If these messages appear in your host's log file, it indicates a Hardware-level memory faults (Correctable Errors/CE) trigger System Management Interrupts (SMI). During hardware error correction and APEI page retirement, the CPU is momentarily stalled (micro-stun), causing the vmkernel to miss heartbeats and leading to cascading performance

Refer to KB 391088: ESXi host encountered PSOD with the error message "Platform firmware has reported a fatal error via APEI"

"APEI (ACPI Platform Error Interface) allows system firmware (BIOS/UEFI) to report hardware or platform errors to the operating system.
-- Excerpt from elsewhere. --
"raman_active": false, "kinetic_energy": "P 62%, S 38%", "motion": "stretches P–S antisymmetrically"}, {"frequency_cm-1": 557, "symmetry": "B1u (∥ c)", "relative_intensity": 100, "raman_active": false, "kinetic_energy": "P 62%, S 38%", "motion": "stretches P–S antisymmetrically"}, {"frequency_cm-1": 565, "symmetry": "Ag", "relative_intensity": null, "raman_active": true, "kinetic_energy": "P 63%, S 37%", "motion": "stretches P–S antisymmetrically"}, {"frequency_cm-1": 577, "symmetry": "B3u (∥ a)", "relative_intensity": 18, "raman_active": false, "kinetic_energy": "P 64%, S 36%", "motion": "stretches P–S antisymmetrically"}, {"frequency_cm-1": 578, "symmetry": "B1u (∥ c)", "relative_intensity": 19, "raman_active": false, "kinetic_energy": "P 62%, S 38%", "motion": "stretches P–S antisymmetrically"}, {"frequency_cm-1": 579, "symmetry": "B2g", "relative_intensity": null, "raman_active": true, "kinetic_energy": "P 64%, S 36%", "motion": "stretches P–S antisymmetrically"}]}, "ground_state": {"method": "r²SCAN+rVV10", "program": "dft", "energy_above_hull_meV_per_atom": 0, "magnetic_order": "ferromagnetic", "kind_of_order_is_decided_in_this_method": false}, "notes_on_the_results": {"notes": ["Those differ slightly, which adds to the error of any difference between the runs, and can by itself fail a check.", "The second strongest line, at 545 cm⁻¹, is 83% as strong as the strongest, so a small error could make them change places.", "The Born charges, as means over directions and each element's atoms, are 1.35 for K, 2.05 for Eu, 2.50 for P and −1.48 for S. A line's dipole needn't follow from the mean Born charges, since their principal values run from 1.15 to 1.71 for K, from 1.27 to 2.55 for Eu, from 1.67 to 3.30 for P and from −2.69 to −0.85 for S.", "The lowest vibration at Γ, at 11i cm⁻¹, is too near zero to tell whether the crystal would distort.", "The remaining notes are on the crystal's structure and ground state.", "The magnetic order is undecided, since the lowest states are too close to rank with confidence."]}, "run_times": {"this_property": ["r²SCAN+rVV10 finite-difference Γ-point phonons with their ground state (28 atoms, 60 k-points, spin-polarised): 33 min on 16 vCPUs (Intel Xeon).", "r²SCAN+rVV10 single point with Berry-phase polarisation, 27 runs (28 atoms, 108 k-points, spin-polarised): 47 s to 4.1 min each on 16 vCPUs, summing to 74 min.", "HSE06 single point (28 atoms, 12 k-points, spin-polarised): 2.6 min on 16 vCPUs (Intel Xeon).", "HSE06 DFPT permittivity and Born charges with their ground state (28 atoms, 12 k-points, spin-polarised): 77 min on 32 vCPUs (Intel Xeon).", "r²SCAN+rVV10 finite-difference Γ-point phonons with their ground state (28 atoms, 240 k-points, spin-polarised): 3.3 h on 16 vCPUs (Intel Xeon).", "Together these used 124 vCPU-hours."]}}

When ESXi logs an APEI error, it generally indicates a hardware or firmware-related issue, typically involving memory, CPU, PCIe devices, or controllers. This is not an ESXi bug, but rather a notification of an underlying hardware/firmware condition."

Resolution

  1. Identify Faulty Hardware: Review iDRAC/iLO System Event Logs (SEL) or CIMC logs for the specific physical address (physAddr) reported in vmkernel.log.
  2. Verify Firmware: Update BIOS and Memory Controller firmware to the latest vendor-validated versions (e.g., Dell BIOS 2.24.0 or newer).
  3. Hardware Remediation: Contact the OEM (Dell/Cisco) for DIMM replacement if correctable errors persist after firmware updates.
  4. Workload Protection: Proactively vMotion critical workloads off the host if errors are frequent.